Key Highlights:
- The Czech National Bank confirms that Bitcoin can be purchased for testing.
- This testing is being carried out for educational purposes.
- The project will help banks understand how to handle digital assets.
The Czech National Bank has announced today, November 13, 2025 that purchasing of digital assets, which includes Bitcoin, for testing purposes is in compliance with the country’s central banking laws. According to a newly released supplemental Q&A, this experiment or testing that is being carried out falls under the bank’s legal mandate and is intended only to gain practical experience with the emerging technology and assets. This move does not wish to alter its foreign exchange reserves.
Czech National Bank (CNB) has announced the establishment of a pilot digital asset portfolio totaling $1 million, comprising Bitcoin, a USD stablecoin, and a tokenized deposit. Approved on October 30, the initiative plans to share insights within the next 2–3 years. The central…
— Wu Blockchain (@WuBlockchain) November 13, 2025
Pilot Portfolio for Practical Experience
The CNB described the creation of a digital asset pilot portfolio as a step toward understanding the practical aspects of holding and managing cryptocurrencies and other blockchain-based assets. With this move, the central banks will operate and develop necessary frameworks, carry out risk assessments and develop internal controls for handling such instruments.
The bank emphasized that this experiment is part of its regular financial operations conducted outside its international reserves. As such, the project does not affect the structure or size of the CNB’s official reserve assets. securities.
According to the CNB, the initiative will allow its staff to test storage, transaction, regulatory and market protocols for digital assets in real operational conditions. The project is structured purely for educational and preparatory purposes, making sure that the bank gains real-world familiarity without taking on excessive financial exposure.
Legal Foundation and Compliance
In its legal assessment, the Czech National Bank clarified that the purchase and maintenance of digital assets are fully compliant with the Czech National Bank Act. According to Article 32 of this act, Czech National Bank is allowed to acquire other assets (securities, receivables, foreign exchange, precious metals). Allowing the bank to acquire other assets will provide the bank with flexibility in its financial operations. The central bank interprets this provision broadly, encompassing both conventional and innovative instruments within the scope of financial markets.

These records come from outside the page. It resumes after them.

Approximate values from a learned model for materials that may not exist.

Compound & Functional & Remark & Electron barrier height [eV] \\
\hline
orthorhombic NiSb2(110)/cubic In2O3(110) & ML-r²SCAN+rVV10 with HSE06 band edges & this method failed a lab check & -0.19 \\
cubic ErMg(100)/cubic GaN(111)A & ML-r²SCAN+rVV10 with HSE06 band edges & this method failed a lab check; 4f levels left out & 0.99 \\
I41md NbAs(001) on P-3m1 BaMg2Sb2(0001) & ML-r²SCAN+rVV10 with HSE06 band edges & this method failed a lab check & 0.21 \\
TiSi2(111) (Fddd)/triclinic In4Sn3O12(001) & ML-r²SCAN+rVV10 with HSE06 band edges & this method failed a lab check & -0.47 \\
P-6m2 TaN(11-20) on I41/amd ThCl4(001) & ML-r²SCAN+rVV10 with HSE06 band edges & this method failed a lab check & 0.81 \\
hexagonal Ta2AlC(0001)/cubic SrCl2(111) & ML-r²SCAN+rVV10 with HSE06 band edges & this method failed a lab check & 1.97 \\
cubic Co(100)/orthorhombic MgSiN2(010) & ML-r²SCAN+rVV10 with HSE06 band edges & this method failed a lab check & 2.93 \\
W(111) (Pm-3n)/Sr4As2Se(001) (I4/mmm), lattice match 3 & ML-r²SCAN+rVV10 with HSE06 band edges & this method failed a lab check & 0.14 \\
hexagonal Ti2AlN(0001)/trigonal MgCl2(0001) & ML-r²SCAN+rVV10 with HSE06 band edges & this method failed a lab check & 2.03 \\
tetragonal MnPt(110)/cubic SrS(100), lattice match 2 & ML-r²SCAN+rVV10 with HSE06 band edges & this method failed a lab check & 1.05 \\
cubic Co(100)/rhombohedral NaTmS2(10-14) & ML-r²SCAN+rVV10 with HSE06 band edges & this method failed a lab check; 4f levels left out & 0.73 \\
TiSi2(001) (Cmcm)/hexagonal ZnO(11-20) & ML-r²SCAN+rVV10 with HSE06 band edges & this method failed a lab check & -0.12 \\
tetragonal In(110)/tetragonal SrAu2O4(101) & ML-r²SCAN+rVV10 with HSE06 band edges & this method failed a lab check & 0.96 \\
Fm-3m AcH2(110) on Pmn21 Ag3PSe4(010) & ML-r²SCAN+rVV10 with HSE06 band edges & this method failed a lab check & 0.32 \\
tetragonal MoSi2(101)/trigonal CaO2H2(0001) & ML-r²SCAN+rVV10 with HSE06 band edges & this method failed a lab check & 4.28 \\
monoclinic Hf2Te(100)/cubic SrO(100) & ML-r²SCAN+rVV10 with HSE06 band edges & this method failed a lab check & 0.63 \\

Approximate values from a learned model for materials that may not exist (not simulated directly)

Calculations on the Pt₃Sn(111)–Sr-terminated SrHfO₃(101) interface with ML-r²SCAN+rVV10 with HSE06 band edges yield an electron barrier height of 2.94 eV.

With ML-r²SCAN+rVV10 with HSE06 band edges, we obtain for the Ag(001)–NaCl(110) interface an electron barrier height of 2.62 eV.

Calculations on the Ta(110)–MgO(001) interface with ML-r²SCAN+rVV10 with HSE06 band edges yield an electron barrier height of 2.67 eV.

With ML-r²SCAN+rVV10 with HSE06 band edges, we obtain for the Ga(010)–LiAlO₂(100) interface an electron barrier height of 2.87 eV.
crystal, symmetry, system, functional, remark, result
Cs2GeO2S, "Fmmm, no. 69", "O vacancy migration, ion charge: -2, path: the easiest", ML-HSE06 on a learned potential's paths, -, migration barrier 0.54 eV
WMo7O24, R3, -, ML-r²SCAN+U, -, estimated band gap 2.38 eV
TiMg4K2F14, "C2/m, no. 12", -, ML-HSE06, -, electronic permittivity 1.94
Ni2TeCa, "R3m, no. 160", -, ML-r²SCAN, -, phonon-limited resistivity at 300 K 32.9 μΩ cm
SnCd3Ti2Te3O18, "P42nm, no. 102", -, ML-r²SCAN, -, electronic permittivity by r2SCAN 4.70
(1-11)-oriented Al2Sc13 surface, "P-1, no. 2", -, ML-r²SCAN, -, work function 3.52 eV
AlMg3Sb3, "Pnma, no. 62", Sb_Mg defect, ML-r²SCAN+rVV10 with HSE06 band edges, further charges may be stable, transition level above valence band (0/-1) 0.43 eV
Ba5Se3, "P21, no. 4", -, ML-r²SCAN, -, estimated band gap 0.00 eV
Approximate values from a learned model for possibly hypothetical materials (not calculations)

[ML-r²SCAN+rVV10 shifted to the HSE06 gap] Ag2Te9I3N6O8 in I-42d: refractive index at long wavelengths = 3.0
[ML-r²SCAN+rVV10 shifted to the HSE06 gap] C8H14P4O4 in P-1: refractive index at long wavelengths = 1.7
[ML-r²SCAN+U shifted to the HSE06 gap] Ba2ZrVO6 in I4/mmm: refractive index at long wavelengths = 2.2
[ML-r²SCAN shifted to the HSE06 gap] Cs2KPaF8 in P4/mnc: refractive index at long wavelengths = 1.50
[ML-r²SCAN+rVV10 shifted to the HSE06 gap] C6H15F4CoSe in P-1: refractive index at long wavelengths = 1.60
[ML-r²SCAN+U shifted to the HSE06 gap] NaCoB4O6F3 in P21/c: refractive index at long wavelengths = 1.52
[ML-r²SCAN+rVV10 shifted to the HSE06 gap] C14H14ZnF4O4 in Iba2: refractive index at long wavelengths = 1.6
[ML-r²SCAN+rVV10 shifted to the HSE06 gap] C9H12N4O2S in C2/m: refractive index at long wavelengths = 1.8
[ML-r²SCAN+rVV10 shifted to the HSE06 gap] P16H17NAl4SZn in P21: refractive index at long wavelengths = 2.2
[ML-r²SCAN shifted to the HSE06 gap] KAl3SnBiSb3 in P-1: refractive index at long wavelengths = 3.5
[ML-r²SCAN+U shifted to the HSE06 gap] Pt2VO6 in C2/m: refractive index at long wavelengths = 2.7
[ML-r²SCAN+rVV10 shifted to the HSE06 gap] Ag2TlPaSe4 in P2/m: refractive index at long wavelengths = 3.1
[ML-r²SCAN shifted to the HSE06 gap] Co3GaRhO6 in R3m: refractive index at long wavelengths = 2.2
[ML-r²SCAN+U+rVV10 shifted to the HSE06 gap] Ti3TeCl7 in P3: refractive index at long wavelengths = 2.1
[ML-r²SCAN+U shifted to the HSE06 gap] Ni2OF3 in Amm2: refractive index at long wavelengths = 1.8
[ML-r²SCAN shifted to the HSE06 gap] Rb3Li2AlMo4O16 in I-42d: refractive index at long wavelengths = 1.7
[ML-r²SCAN+rVV10 shifted to the HSE06 gap] Na2CeCl6 in P-3m1: refractive index at long wavelengths = 1.8
[ML-r²SCAN shifted to the HSE06 gap] SrCuF5 in P-1: refractive index at long wavelengths = 1.7
[ML-r²SCAN+U shifted to the HSE06 gap] YV5O10 in P1: refractive index at long wavelengths = 2.6
[ML-r²SCAN shifted to the HSE06 gap] CaYZnSbTe2 in R-3m: refractive index at long wavelengths = 3.0
[ML-r²SCAN+rVV10 shifted to the HSE06 gap] CsNaZrZnS4 in P63: refractive index at long wavelengths = 2.1
[ML-r²SCAN+rVV10 shifted to the HSE06 gap] Rb2GdLuTe4 in P-3m1: refractive index at long wavelengths = 2.5
[ML-r²SCAN+rVV10 shifted to the HSE06 gap] Cs2AgScI6 in Fm-3m: refractive index at long wavelengths = 2.1
[ML-r²SCAN+U shifted to the HSE06 gap] Ca8Fe5B3O20 in P1: refractive index at long wavelengths = 1.9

This interpretation provides the legal basis for the Czech National Bank’s limited experimental involvement in digital assets. The bank has emphasized that these actions follow legal rules and are in line with what other modern central banks are doing as of now.

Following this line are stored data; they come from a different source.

Task: estimate the ML-r2SCAN with HSE06 band edges result for Ti2AlC on Ge(001) (remark: this method failed a lab check).
Answer: electron barrier 0.43 eV

Q: What does ML-r2SCAN+rVV10 with HSE06 band edges give for an IrO2(110) (P4_2/mnm) contact on Ba2ZnSb2(010) (Ibam) (remark: this method failed a lab check)?
A: The electron barrier is 0.43 eV.

Q: What does ML-r2SCAN meta-GGA give for Cu4Si2NiIr3Rh2 in Pmm2?
A: The formation energy is -0.30 eV/atom.

Task: estimate the ML-r2SCAN meta-GGA result for AcNiRu in Imma.
Answer: formation energy -0.12 eV/atom

Q: What does ML-HSE06+SOC give for Si0.6875Ge0.21875Sn0.09375/Si0.15625Ge0.84375 on Si(001) (remark: this method failed a lab check)?
A: The electron barrier from the first layer into the second is 0.27 eV.

Q: What does ML-r2SCAN with HSE06 band edges give for a film of V3Rh on 6H-SiC(0001) (remark: this method failed a lab check)?
A: The electron barrier is 0.85 eV.

Task: estimate the ML-r2SCAN with HSE06 band edges result for a substitutional Nb impurity at the Np site (NbNp) in Ba3Sc2NpO9 in P-3m1 (in the growth that favours it most) (remark: further charges may be stable).
Answer: formation energy with Fermi level in mid gap 0.75 eV

Q: What does ML-r2SCAN meta-GGA give for MnCo3/amorphous Al2O3 (remark: a learned potential made the glass; this method failed a lab check)?
A: The effective work function is 4.40 eV.

Q: What does ML-r2SCAN+rVV10 give for 1L-α-In2Se3 (tetrahedral In down)/Ti2CCl2?
A: The unrelaxed work of separation is 0.22 J/m².

Q: What does ML-HSE06+SOC give for the junction between In0.0625Al0.25Ga0.6875N and In0.1875Al0.3125Ga0.5N on GaN(0001) (remark: this method failed a lab check)?
A: The electron barrier from the first layer into the second is -0.27 eV.

Task: estimate the ML-r2SCAN+rVV10 with HSE06 band edges result for the LaSeF(0001) (P6_3/mmc)/CaO(100) (Fm-3m) interface.
Answer: valence offset (film less substrate) 1.06 eV

Task: estimate the ML model of a learned potential result for amorphous Ta16.5Si8.9Sc6.3O68.4.
Answer: density 5.21 g/cm³

Q: What does ML-r2SCAN with HSE06's shift give for amorphous Zr17.9Sn10.4Mg7.5O64.2 (remark: a learned potential made the glass; this method failed a lab check)?
A: The predicted Tauc gap is 4.40 eV.

Q: What does ML-RPBE give for the (40-1) La4HfN5 surface in C2/m?
A: The adsorption energy of N by RPBE is -0.16 eV.

Q: What does ML-r2SCAN, from the Fermi surface give for FeAl4 in R-3m?
A: The mean plasma frequency is 3.74 eV.

Task: estimate the ML-r2SCAN and r2SCAN+rVV10 result for SnSb4Se8 in F-43m.
Answer: static dielectric constant 28.9

Q: What does ML-r2SCAN+rVV10 give for the LiF(100) (Fm-3m)/NbN(100) (Fm-3m) interface (remark: this method failed a lab check)?
A: The work of separation is 0.62 J/m².

Q: What does ML-r2SCAN meta-GGA give for the (130) surface of TaMo4Ga in Cmmm?
A: The work function is 4.30 eV.

Task: estimate the ML-r2SCAN with HSE06 band edges result for Zr3Ga2 on Ge(001) (remark: this method failed a lab check).
Answer: electron barrier 0.45 eV

Task: estimate the ML-r2SCAN+rVV10 result for amorphous germanium-antimony-tellurium (20 at.% Ge, 29 at.% Sb and 51 at.% Te) (remark: a learned potential made the glass).
Answer: density 5.76 g/cm³

Q: What does ML-r2SCAN+rVV10 give for Tl2CeYS4 in P2/m?
A: The predicted band gap is 0.73 eV.

Q: What does ML-r2SCAN meta-GGA give for MgAg4Au in C2/m?
A: The predicted band gap is 0.00 eV.

Q: What does ML-r2SCAN meta-GGA give for the (10-17) IrTa2C surface in R-3m?
A: The work function is 4.21 eV.

Task: estimate the ML-HSE06+SOC result for the junction between In0.6875Al0.3125As0.1875P0.8125 and In0.8125Al0.1875As0.6875Sb0.3125 on In0.5Al0.5Sb(001) (remark: this method failed a lab check).
Answer: electron barrier from the first layer into the second -0.27 eV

The direct acquisition of digital assets for pilot testing purposes is fully permissible under the existing authorization framework. The bank also stated that the program aligns with its statutory duties and strategies objective of fostering financial system stability and innovation readiness.
Czech National Bank is Testing, Not Investing
The CNB wanted to clarify that Bitcoin and other digital assets are not purchased for their profits but they are purchased so that they can help banks understand how these assets work and how important they will be in the future. There is a possibility that these digital assets could play a big role in monetary operations and the broader financial market.
This reflects a global trend where majority of the central banks are making an effort to understand how digital assets fit into traditional banking systems. There are many other banks (Bank of England, Bank of Canada, and Sveriges Riksbank) that are carrying out similar projects that are focused on CBDCs and blockchain testing.
The approach that has been chosen by the Czech National Bank is progressive and careful at the same time. By exploring the world of digital asset, it aims to keep its policies and technology in step with the changing world of finance.